A Japanese research team has found a surprising way to make steel much tougher against repeated stress.
Instead of weakening the metal, carefully applied “fatigue training” before use actually makes it stronger, doubling its resistance to cracks.
The discovery could change how high-strength steels are prepared for use in cars, airplanes, and other demanding industries.
The study was led by scientists at the National Institute for Materials Science (NIMS) and published in Advanced Science.
Their work focuses on a long-standing problem in metallurgy known as the “fatigue limit ceiling.”
The fatigue limit is the maximum stress level that a material can endure again and again without breaking.
For most steels, this limit increases as their tensile strength (resistance to stretching) goes up. But once tensile strength passes about 1.4 gigapascals, the fatigue limit stops improving. In fact, some steels with extremely high tensile strength actually become more likely to crack under repeated stress.
This has forced manufacturers to use tempering heat treatments, which improve fatigue performance but lower the overall strength of the steel.
The NIMS team wanted a way around this trade-off.
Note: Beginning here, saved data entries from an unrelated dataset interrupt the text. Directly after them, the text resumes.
Relaxed structures: Cd3ZnSe4

In Cd3ZnSe4, every Cd atom was replaced by Be, Mg, Sn or Pb. Each began in the structure of Cd3ZnSe4, and the atoms and the lattice relaxed within its symmetry.

Cd3ZnSe4 (Amm2), relaxed in vdW-DF2 (VASP):
{"group": "Amm2", "cell": {"a": 4.412, "b": 8.844, "c": 12.532}, "sites": [["Cd", "2a", 0, 0, 0.5012], ["Cd", "4e", 0.5, 0.2473, 0.75], ["Se", "2b", 0.5, 0, 0.3745], ["Se", "2b", 0.5, 0, 0.8861], ["Se", "4d", 0, 0.2385, 0.119], ["Zn", "2a", 0, 0, 0.0002]]}

Cd3ZnSe4 (Amm2), relaxed in WC (SIESTA):
{"group": "Amm2", "cell": {"a": 4.201, "b": 8.427, "c": 11.924}, "sites": [["Cd", "2a", 0, 0, 0.502], ["Cd", "4e", 0.5, 0.2463, 0.7501], ["Se", "2b", 0.5, 0, 0.3745], ["Se", "2b", 0.5, 0, 0.8867], ["Se", "4d", 0, 0.2378, 0.1188], ["Zn", "2a", 0, 0, 0.9991]]}

Be3ZnSe4 (Amm2), relaxed in r2SCAN (our DFT code):
{"group": "Amm2", "cell": {"a": 3.736, "b": 7.489, "c": 10.619}, "sites": [["Be", "2a", 0, 0, 0.5002], ["Be", "4e", 0.5, 0.2492, 0.7498], ["Se", "2b", 0.5, 0, 0.3749], ["Se", "2b", 0.5, 0, 0.862], ["Se", "4d", 0, 0.238, 0.6309], ["Zn", "2a", 0, 0, 0.0015]]}

Be3ZnSe4 (Amm2), relaxed in PBEsol (our DFT code):
{"group": "Amm2", "cell": {"a": 3.713, "b": 7.442, "c": 10.551}, "sites": [["Be", "2a", 0, 0, 0.5], ["Be", "4e", 0.5, 0.2499, 0.7498], ["Se", "2b", 0.5, 0, 0.3749], ["Se", "2b", 0.5, 0, 0.8615], ["Se", "4d", 0, 0.2375, 0.6311], ["Zn", "2a", 0, 0, 0.0016]]}

Be3ZnSe4 (Amm2), relaxed in vdW-DF2 (VASP):
{"group": "Amm2", "cell": {"a": 3.829, "b": 7.68, "c": 10.901}, "sites": [["Be", "2a", 0, 0, 0.5003], ["Be", "4e", 0.5, 0.248, 0.7497], ["Se", "2b", 0.5, 0, 0.3748], ["Se", "2b", 0.5, 0, 0.8602], ["Se", "4d", 0, 0.2361, 0.6317], ["Zn", "2a", 0, 0, 0.002]]}

Be3ZnSe4 (Amm2), relaxed in HSE06 (our DFT code):
{"group": "Amm2", "cell": {"a": 3.732, "b": 7.485, "c": 10.62}, "sites": [["Be", "2a", 0, 0, 0.5003], ["Be", "4e", 0.5, 0.2491, 0.7498], ["Se", "2b", 0.5, 0, 0.3749], ["Se", "2b", 0.5, 0, 0.861], ["Se", "4d", 0, 0.237, 0.6313], ["Zn", "2a", 0, 0, 0.0016]]}

Mg3ZnSe4 (Amm2), relaxed in r2SCAN (our DFT code):
{"group": "Amm2", "cell": {"a": 4.151, "b": 8.314, "c": 11.769}, "sites": [["Mg", "2a", 0, 0, 0.5], ["Mg", "4e", 0.5, 0.2494, 0.25], ["Se", "2b", 0.5, 0, 0.3752], ["Se", "2b", 0.5, 0, 0.8811], ["Se", "4d", 0, 0.2438, 0.1217], ["Zn", "2a", 0, 0, 0.0002]]}

Mg3ZnSe4 (Amm2), relaxed in PBEsol (our DFT code):
{"group": "Amm2", "cell": {"a": 4.136, "b": 8.292, "c": 11.745}, "sites": [["Mg", "2a", 0, 0, 0.5003], ["Mg", "4e", 0.5, 0.2498, 0.2501], ["Se", "2b", 0.5, 0, 0.3752], ["Se", "2b", 0.5, 0, 0.8821], ["Se", "4d", 0, 0.2427, 0.1211], ["Zn", "2a", 0, 0, 0]]}

Mg3ZnSe4 (Amm2), relaxed in vdW-DF2 (VASP):
{"group": "Amm2", "cell": {"a": 4.259, "b": 8.512, "c": 12.035}, "sites": [["Mg", "2a", 0, 0, 0.4993], ["Mg", "4e", 0.5, 0.2486, 0.2499], ["Se", "2b", 0.5, 0, 0.3752], ["Se", "2b", 0.5, 0, 0.8776], ["Se", "4d", 0, 0.2477, 0.1237], ["Zn", "2a", 0, 0, 0.0006]]}

Mg3ZnSe4 (Amm2), relaxed in HSE06 (our DFT code):
{"group": "Amm2", "cell": {"a": 4.161, "b": 8.333, "c": 11.795}, "sites": [["Mg", "2a", 0, 0, 0.5], ["Mg", "4e", 0.5, 0.2495, 0.25], ["Se", "2b", 0.5, 0, 0.3752], ["Se", "2b", 0.5, 0, 0.8805], ["Se", "4d", 0, 0.2444, 0.122], ["Zn", "2a", 0, 0, 0.0002]]}

Sn3ZnSe4 (Amm2), unstable to distortion according to a learned potential, relaxed in PBEsol (our DFT code):
{"group": "Amm2", "cell": {"a": 4.128, "b": 11.45, "c": 8.481}, "sites": [["Se", "2b", 0.5, 0, 0.3273], ["Se", "2b", 0.5, 0, 0.8391], ["Se", "4d", 0, 0.2275, 0.0743], ["Sn", "2a", 0, 0, 0.551], ["Sn", "4e", 0.5, 0.248, 0.3133], ["Zn", "2a", 0, 0, 0.0074]]}

Sn3ZnSe4 (Amm2), unstable to distortion according to a learned potential, relaxed in vdW-DF2 (VASP):
{"group": "Amm2", "cell": {"a": 4.295, "b": 11.949, "c": 9.791}, "sites": [["Se", "2b", 0.5, 0, 0.3678], ["Se", "2b", 0.5, 0, 0.8406], ["Se", "4d", 0, 0.2151, 0.0864], ["Sn", "2a", 0, 0, 0.5604], ["Sn", "4e", 0.5, 0.2386, 0.2863], ["Zn", "2a", 0, 0, 0.9856]]}

Sn3ZnSe4 (Amm2), unstable to distortion according to a learned potential, relaxed in HSE06 (our DFT code):
{"group": "Amm2", "cell": {"a": 4.15, "b": 11.522, "c": 8.983}, "sites": [["Se", "2b", 0.5, 0, 0.3512], ["Se", "2b", 0.5, 0, 0.8384], ["Se", "4d", 0, 0.2205, 0.0827], ["Sn", "2a", 0, 0, 0.5556], ["Sn", "4e", 0.5, 0.2441, 0.2984], ["Zn", "2a", 0, 0, 0.9924]]}

Pb3ZnSe4 (Amm2), relaxed in PBEsol (our DFT code):
{"group": "Amm2", "cell": {"a": 4.223, "b": 11.659, "c": 8.737}, "sites": [["Pb", "2a", 0, 0, 0.5575], ["Pb", "4e", 0.5, 0.2462, 0.3097], ["Se", "2b", 0.5, 0, 0.3375], ["Se", "2b", 0.5, 0, 0.8447], ["Se", "4d", 0, 0.2184, 0.0702], ["Zn", "2a", 0, 0, 0.0005]]}

Pb3ZnSe4 (Amm2), relaxed in vdW-DF2 (VASP):
{"group": "Amm2", "cell": {"a": 4.415, "b": 12.079, "c": 9.703}, "sites": [["Pb", "2a", 0, 0, 0.5667], ["Pb", "4e", 0.5, 0.2392, 0.2886], ["Se", "2b", 0.5, 0, 0.3675], ["Se", "2b", 0.5, 0, 0.8447], ["Se", "4d", 0, 0.2145, 0.0773], ["Zn", "2a", 0, 0, 0.9895]]}

Pb3ZnSe4 (Amm2), relaxed in HSE06 (our DFT code):
{"group": "Amm2", "cell": {"a": 4.262, "b": 11.707, "c": 9.112}, "sites": [["Pb", "2a", 0, 0, 0.5633], ["Pb", "4e", 0.5, 0.2426, 0.2975], ["Se", "2b", 0.5, 0, 0.3572], ["Se", "2b", 0.5, 0, 0.8443], ["Se", "4d", 0, 0.2156, 0.0739], ["Zn", "2a", 0, 0, 0.9923]]}

Pb3ZnSe4 (Amm2), relaxed in WC (SIESTA):
{"group": "Amm2", "cell": {"a": 4.239, "b": 11.772, "c": 8.558}, "sites": [["Pb", "2a", 0, 0, 0.5534], ["Pb", "4e", 0.5, 0.2484, 0.3124], ["Se", "2b", 0.5, 0, 0.3173], ["Se", "2b", 0.5, 0, 0.85], ["Se", "4d", 0, 0.2218, 0.068], ["Zn", "2a", 0, 0, 0.0186]]}

Sn3ZnSe4 (Amm2), held on the lattice of Cd3ZnSe4, relaxed in r2SCAN (our DFT code):
{"group": "Amm2", "cell": {"a": 4.242, "b": 8.513, "c": 12.061}, "sites": [["Se", "2b", 0.5, 0, 0.2847], ["Se", "2b", 0.5, 0, 0.9671], ["Se", "4d", 0, 0.2211, 0.6163], ["Sn", "2a", 0, 0, 0.4406], ["Sn", "4e", 0.5, 0.1723, 0.7554], ["Zn", "2a", 0, 0, 0.0641]]}

Sn3ZnSe4 (Amm2), held on the lattice of Cd3ZnSe4, relaxed in PBEsol (our DFT code):
{"group": "Amm2", "cell": {"a": 4.212, "b": 8.446, "c": 11.961}, "sites": [["Se", "2b", 0.5, 0, 0.279], ["Se", "2b", 0.5, 0, 0.9692], ["Se", "4d", 0, 0.217, 0.6149], ["Sn", "2a", 0, 0, 0.436], ["Sn", "4e", 0.5, 0.1722, 0.7578], ["Zn", "2a", 0, 0, 0.0704]]}

Sn3ZnSe4 (Amm2), held on the lattice of Cd3ZnSe4, relaxed in vdW-DF2 (VASP):
{"group": "Amm2", "cell": {"a": 4.414, "b": 8.844, "c": 12.528}, "sites": [["Se", "2b", 0.5, 0, 0.2966], ["Se", "2b", 0.5, 0, 0.9626], ["Se", "4d", 0, 0.2274, 0.6161], ["Sn", "2a", 0, 0, 0.4481], ["Sn", "4e", 0.5, 0.1782, 0.7532], ["Zn", "2a", 0, 0, 0.0542]]}

Sn3ZnSe4 (Amm2), held on the lattice of Cd3ZnSe4, relaxed in HSE06 (our DFT code):
{"group": "Amm2", "cell": {"a": 4.258, "b": 8.536, "c": 12.088}, "sites": [["Se", "2b", 0.5, 0, 0.286], ["Se", "2b", 0.5, 0, 0.9662], ["Se", "4d", 0, 0.2205, 0.6169], ["Sn", "2a", 0, 0, 0.4418], ["Sn", "4e", 0.5, 0.173, 0.7545], ["Zn", "2a", 0, 0, 0.0631]]}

They turned to martensitic steel, a widely used high-strength steel, which is usually tempered before practical use.
Instead of tempering, they tried something new: putting the steel through a controlled series of stress cycles that were strong enough to “train” the metal, but not so strong that they caused cracks. This pre-fatigue training had a surprising effect.
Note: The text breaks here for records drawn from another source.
Relaxed structures: ZrFe3Ge2

One point defect at a time was put into ZrFe3Ge2: Fe vacancy (14-fold site); Ge vacancy; Fe interstitial. The perfect cell has 36 atoms. Its lattice was held, and the atoms relaxed.

ZrFe3Ge2 (P63/mmc), spin-polarized, relaxed in r2SCAN+rVV10:
{"group": "P6_3/mmc", "cell": {"a": 3.991, "c": 12.547}, "sites": [["Fe", "2a", 0, 0, 0], ["Fe", "4f", "1/3", "2/3", 0.575], ["Ge", "4f", "1/3", "2/3", 0.1212], ["Zr", "2b", 0, 0, 0.25]]}

A neutral Fe vacancy (14-fold site) in ZrFe3Ge2 (P63/mmc), 36-atom cell, spin-polarized, relaxed in r2SCAN:
{"group": "P-31m", "cell": {"a": 6.933, "c": 12.613}, "sites": [["Fe", "1b", 0, 0, 0.5], ["Fe", "2c", "1/3", "2/3", 0], ["Fe", "2d", "1/3", "2/3", 0.5], ["Fe", "6k", 0, 0.3201, 0.0692], ["Fe", "6k", 0, 0.3331, 0.4247], ["Ge", "6k", 0, 0.3335, 0.6206], ["Ge", "6k", 0, 0.3377, 0.8755], ["Zr", "2e", 0, 0, 0.2531], ["Zr", "4h", "1/3", "2/3", 0.2496]]}

A neutral Fe vacancy (14-fold site) in ZrFe3Ge2 (P63/mmc), 36-atom cell, spin-polarized, relaxed in PBEsol:
{"group": "P-31m", "cell": {"a": 6.829, "c": 12.274}, "sites": [["Fe", "1b", 0, 0, 0.5], ["Fe", "2c", "1/3", "2/3", 0], ["Fe", "2d", "1/3", "2/3", 0.5], ["Fe", "6k", 0, 0.3305, 0.0727], ["Fe", "6k", 0, 0.3333, 0.428], ["Ge", "6k", 0, 0.3332, 0.6216], ["Ge", "6k", 0, 0.3338, 0.8805], ["Zr", "2e", 0, 0, 0.2497], ["Zr", "4h", "1/3", "2/3", 0.2499]]}

A neutral Fe vacancy (14-fold site) in ZrFe3Ge2 (P63/mmc), 36-atom cell, spin-polarized, relaxed in r2SCAN+rVV10:
{"group": "P-31m", "cell": {"a": 6.913, "c": 12.547}, "sites": [["Fe", "1b", 0, 0, 0.5], ["Fe", "2c", "1/3", "2/3", 0], ["Fe", "2d", "1/3", "2/3", 0.5], ["Fe", "6k", 0, 0.3196, 0.0694], ["Fe", "6k", 0, 0.3331, 0.4245], ["Ge", "6k", 0, 0.3335, 0.6207], ["Ge", "6k", 0, 0.3381, 0.8754], ["Zr", "2e", 0, 0, 0.2528], ["Zr", "4h", "1/3", "2/3", 0.2496]]}

A neutral Ge vacancy in ZrFe3Ge2 (P63/mmc), 36-atom cell, spin-polarized, relaxed in r2SCAN:
{"group": "P31m", "cell": {"a": 6.933, "c": 12.613}, "sites": [["Fe", "1a", 0, 0, 0.0674], ["Fe", "1a", 0, 0, 0.4537], ["Fe", "2b", "1/3", "2/3", 0.076], ["Fe", "2b", "1/3", "2/3", 0.4217], ["Fe", "3c", 0, 0.2654, 0.5859], ["Fe", "3c", 0, 0.3279, 0.9226], ["Fe", "3c", 0, 0.6463, 0.4972], ["Fe", "3c", 0, 0.6654, 0.9989], ["Ge", "1a", 0, 0, 0.8659], ["Ge", "2b", "1/3", "2/3", 0.6131], ["Ge", "2b", "1/3", "2/3", 0.8811], ["Ge", "3c", 0, 0.3291, 0.3798], ["Ge", "3c", 0, 0.3326, 0.121], ["Zr", "3c", 0, 0.6475, 0.7477], ["Zr", "3c", 0, 0.6722, 0.2496]]}

A neutral Ge vacancy in ZrFe3Ge2 (P63/mmc), 36-atom cell, spin-polarized, relaxed in PBEsol:
{"group": "P31m", "cell": {"a": 6.829, "c": 12.274}, "sites": [["Fe", "1a", 0, 0, 0.0693], ["Fe", "1a", 0, 0, 0.4434], ["Fe", "2b", "1/3", "2/3", 0.0719], ["Fe", "2b", "1/3", "2/3", 0.4236], ["Fe", "3c", 0, 0.2949, 0.5798], ["Fe", "3c", 0, 0.3336, 0.9271], ["Fe", "3c", 0, 0.6579, 0.5011], ["Fe", "3c", 0, 0.666, 0.9982], ["Ge", "1a", 0, 0, 0.8753], ["Ge", "2b", "1/3", "2/3", 0.6161], ["Ge", "2b", "1/3", "2/3", 0.8766], ["Ge", "3c", 0, 0.3283, 0.3816], ["Ge", "3c", 0, 0.3315, 0.1205], ["Zr", "3c", 0, 0.6627, 0.2506], ["Zr", "3c", 0, 0.6732, 0.7459]]}

A neutral Ge vacancy in ZrFe3Ge2 (P63/mmc), 36-atom cell, spin-polarized, relaxed in r2SCAN+rVV10:
{"group": "P31m", "cell": {"a": 6.913, "c": 12.547}, "sites": [["Fe", "1a", 0, 0, 0.0676], ["Fe", "1a", 0, 0, 0.4532], ["Fe", "2b", "1/3", "2/3", 0.0761], ["Fe", "2b", "1/3", "2/3", 0.4213], ["Fe", "3c", 0, 0.2653, 0.5861], ["Fe", "3c", 0, 0.3278, 0.9224], ["Fe", "3c", 0, 0.646, 0.4973], ["Fe", "3c", 0, 0.6654, 0.999], ["Ge", "1a", 0, 0, 0.8656], ["Ge", "2b", "1/3", "2/3", 0.6131], ["Ge", "2b", "1/3", "2/3", 0.8812], ["Ge", "3c", 0, 0.3287, 0.3799], ["Ge", "3c", 0, 0.3326, 0.1209], ["Zr", "3c", 0, 0.6479, 0.7479], ["Zr", "3c", 0, 0.6717, 0.2496]]}

A neutral Fe interstitial in ZrFe3Ge2 (P63/mmc), 36-atom cell, spin-polarized, relaxed in r2SCAN:
{"group": "P-62m", "cell": {"a": 6.933, "c": 12.613}, "sites": [["Fe", "1b", 0, 0, 0.5], ["Fe", "2e", 0, 0, 0.3125], ["Fe", "4h", "1/3", "2/3", 0.3268], ["Fe", "6i", 0, 0.3376, 0.2464], ["Fe", "6i", 0, 0.6678, 0.1739], ["Ge", "2e", 0, 0, 0.1242], ["Ge", "4h", "1/3", "2/3", 0.13], ["Ge", "6i", 0, 0.6808, 0.3689], ["Zr", "3f", 0, 0.3376, 0], ["Zr", "3g", 0, 0.3684, 0.5]]}

A neutral Fe interstitial in ZrFe3Ge2 (P63/mmc), 36-atom cell, spin-polarized, relaxed in PBEsol:
{"group": "P-62m", "cell": {"a": 6.829, "c": 12.274}, "sites": [["Fe", "1b", 0, 0, 0.5], ["Fe", "2e", 0, 0, 0.3087], ["Fe", "4h", "1/3", "2/3", 0.3259], ["Fe", "6i", 0, 0.3385, 0.2461], ["Fe", "6i", 0, 0.6699, 0.1755], ["Ge", "2e", 0, 0, 0.119], ["Ge", "4h", "1/3", "2/3", 0.1308], ["Ge", "6i", 0, 0.6798, 0.369], ["Zr", "3f", 0, 0.3433, 0], ["Zr", "3g", 0, 0.3669, 0.5]]}

A neutral Fe interstitial in ZrFe3Ge2 (P63/mmc), 36-atom cell, spin-polarized, relaxed in r2SCAN+rVV10:
{"group": "P-62m", "cell": {"a": 6.913, "c": 12.547}, "sites": [["Fe", "1b", 0, 0, 0.5], ["Fe", "2e", 0, 0, 0.3122], ["Fe", "4h", "1/3", "2/3", 0.327], ["Fe", "6i", 0, 0.3378, 0.2465], ["Fe", "6i", 0, 0.668, 0.1738], ["Ge", "2e", 0, 0, 0.1236], ["Ge", "4h", "1/3", "2/3", 0.13], ["Ge", "6i", 0, 0.6809, 0.3689], ["Zr", "3f", 0, 0.3382, 0], ["Zr", "3g", 0, 0.3683, 0.5]]}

The researchers discovered that the main reason cracks form in very strong steels is the mismatch in elastic strain at grain boundaries—the tiny edges between crystal structures inside the metal.
Normally, repeated stress makes this worse and eventually starts cracks. But under controlled conditions, the pre-fatigue process actually relieved this internal mismatch. As a result, the steel became far more resistant to crack initiation, which is the very first step of failure.
The results were dramatic. Martensitic steel with a tensile strength of 1.6 gigapascals—normally sitting right at the fatigue limit ceiling—showed a fatigue limit twice as high after pre-fatigue training.
This is the first time researchers have shown that fatigue itself, usually thought of as harmful, can be harnessed to prevent damage.
Because the new method strengthens steel without significantly reducing its tensile strength, it offers a promising alternative to traditional tempering. The team hopes to refine this “microstructural design strategy” and apply it to a wide range of materials, not just steel.
If successful, the approach could pave the way for safer, longer-lasting, and lighter components in many industries, helping bring ultra-high-strength materials into everyday use.